Install Apache Airflow in a Python virtualenv using reticulate and pip - Davz33/tutorials GitHub Wiki

Premises

Install python3, follow your OS installation instructions.

If you do not have pip installed, run:
python3 get-pip.py. If you already do, make sure it's updated:
python3 -m pip install -upgrade pip.

Assuming you have R installed, install the reticulate package.
install.packages('reticulate').

Setup

You need to know your python3 installation folder first, that's how to do it:

  • on Unix-based systems: which python
  • On any system python3 -c "import sys; print(sys.executable)" The directory you need for next steps is called bin.
    With the former of the commands you might have to add /bin to the end of the output, if not present.
    In the latter case, you might get a sub-directory of /bin, in which case, you have to delete it from the path.

On R console, run
virtualenv_create(envname = ≤yourpythonenvname≥, python = <the python path you previously identified≥.

The official documentation prescribes a set of constrains to follow when installing Airflow. virtualenv_install(packages='apache-airflow[celery]==2.4.0',pip_options = '--constraint "https://raw.githubusercontent.com/apache/airflow/constraints-2.4.0/constraints-3.7.txt"').

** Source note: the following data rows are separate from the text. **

{"formula": "CdZnO2 (cadmium zinc oxide)", "sg": "P-4m2", "xc": "PBE", "atomic volume [A^3/atom]": 14.5}
{"formula": "Sr2CaO3 (strontium calcium oxide)", "sg": "P-3m1", "case": "+1.2% biaxial strain parallel to (0001)", "xc": "WC+SOC", "theoretical minimum vertical band gap [eV]": 3.446}
{"formula": "Sn3Si4C3Ge4", "sg": "R3m", "case": "at 4 GPa", "xc": "LDA", "theoretical band-gap energy [eV]": 0.00}
{"formula": "ZrSi3O8", "sg": "Fmm2", "xc": "GLLB-SC", "remark": "doubtful", "directionally averaged hole effective mass (harmonic mean) [m_e]": 2.602}
{"formula": "rock-salt GaN", "sg": "Fm-3m", "case": "+1.6% uniaxial strain along [111], other dimensions held", "xc": "PBE", "average nearest-neighbour interatomic distance [Å]": 2.146, "shortest center-to-vertex distance in the N coordination polyhedron [Å]": 2.146, "d_max from N to its first coordination shell [Å]": 2.146}
{"formula": "NaTaS3", "sg": "Amm2", "xc": "PW91", "remark": "doubtful: it includes the strain energy of another functional's geometry", "formation energy [eV/atom]": -0.89}
{"formula": "Al2NP", "sg": "P3m1", "case": "+2% biaxial strain parallel to (0001)", "xc": "PBEsol+D3(BJ)", "lowest q = 0 optical phonon frequency ν_opt (minus sign if imaginary) [1/cm]": 140.9}
{"formula": "FeSr2O3Cl", "sg": "P4/nmm", "case": "spin polarization neglected", "xc": "r2SCAN", "remark": "doubtful: it includes the strain energy of another functional's geometry", "energy relative to the ferromagnetically initialized state [meV per Fe atom]": 1676}
{"formula": "Sn2Ge2SeS2Te", "sg": "Pm", "case": "+1.6% uniaxial deformation along [001], cell otherwise fixed", "xc": "rev-vdW-DF2", "average nearest-neighbour interatomic distance [Å]": 2.596, "shortest center-to-vertex distance in the Te coordination polyhedron [Å]": 2.882, "d_max from Te to its first coordination shell [Å]": 2.926}
{"formula": "AgSnAs (silver tin arsenide)", "sg": "P42/mmc", "xc": "r2SCAN", "electronic DOS in a window of about ±0.2 eV centered on the Fermi energy [states/eV per atom]": 0.293}
{"formula": "Ti8C5 (titanium carbide)", "sg": "R-3m", "xc": "SevenNet-l3i5 (machine-learned potential)", "atomic volume [A^3/atom]": 12.5}
{"formula": "Pb2SnSe2Te", "sg": "P3m1", "case": "at 1.5 GPa", "xc": "r2SCAN", "theoretical band-gap energy [eV]": 0.39}
{"formula": "Pd-Au-Sn compound PdAuSn8", "sg": "C222", "xc": "PBE", "remark": "without LO-TO splitting", "highest Γ-point phonon frequency [1/cm]": 147}
{"formula": "Tm-Co-Bi compound Tm5Co2Bi", "sg": "I4/mcm", "xc": "PBE", "atomic volume [A^3/atom]": 24.2}
{"formula": "CsKCl2 (cesium potassium chloride)", "sg": "R-3m", "case": "+1% biaxial strain parallel to (0001)", "xc": "SevenNet-0+D3(BJ) (machine-learned potential)", "atomic volume [A^3/atom]": 36.7}
{"formula": "ScZnGaO4", "sg": "R3m", "case": "on the lattice of ScZnInO4", "xc": "PBEsol", "average nearest-neighbour interatomic distance [Å]": 2.042, "average distance from the Ga site to its 6 nearest neighbors [Å]": 2.167}
{"formula": "BAlAsN", "sg": "P3m1", "xc": "PBEsol", "bulk elastic modulus [GPa]": 153}
{"formula": "CaCdI4 (calcium cadmium iodide)", "sg": "C2/m", "xc": "PBE+D3(BJ)", "mass per unit volume [g cm⁻³]": 4.872, "average nearest-neighbour interatomic distance [Å]": 3.034, "a [Å]": 14.05, "lattice constant b [Å]": 4.329, "lattice constant c [Å]": 7.516, "cell angle beta (conventional cell) [degrees]": 100.2}
{"formula": "SnBaP2O8", "sg": "P-3m1", "xc": "PBE", "remark": "doubtful", "directionally averaged hole effective mass (harmonic mean) [m_e]": 1.587}
{"formula": "Zn2NBr", "sg": "Pnma", "xc": "MACE-MPA-0+D3(BJ) (machine-learned potential)", "atomic volume [A^3/atom]": 18.1}
{"formula": "ThTi2O6 (thorium titanate)", "sg": "C2/c", "case": "uniaxial strain ∥ [010]: +1%", "xc": "BLYP", "remark": "doubtful", "directionally averaged hole effective mass (harmonic mean) [m_e]": 2.415}
{"formula": "Sr2ZrHfO6 (strontium zirconium hafnium oxide)", "sg": "Amm2", "case": "at 6 GPa", "xc": "GW (G₀W₀@PBE)", "theoretical minimum vertical band gap [eV]": 5.477}
{"formula": "Pd-Cu compound PdCu7", "sg": "Pmm2", "xc": "PET-OMAD-S (machine-learned potential)", "remark": "without LO-TO splitting", "highest Γ-point phonon frequency [1/cm]": 263}
{"formula": "CsH2AsO4 (cesium dihydrogen arsenate)", "sg": "P21/m", "case": "uniaxial strain ∥ [100]: +0.5%", "xc": "MACE-MPA-0 (machine-learned potential)", "atomic volume [A^3/atom]": 16.7, "lab value": "unstrained CsH2AsO4 (Fdd2): volume = 15.72 Å³/atom (diffraction)"}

By the time you'll read this, you might have to change 2.4.0 to the latest Airflow version, and 3.7 to the last suggested python version for Airflow.

Potential errors

An SSL certificate error might happen when using the constraint file. In that case, you can download the file, rename it, and put it in place of the remote .txt file during the virtualenv_install step.
curl -o constraints_airflow_local.txt https://raw.githubusercontent.com/apache/airflow/constraints-2.4.0/constraints-3.10.txt

Set your virtualenv as the active one in reticulate

reticulate::use_python(paste0(reticulate::virtualenv_root(),'/<yourpythonenvname>/bin')).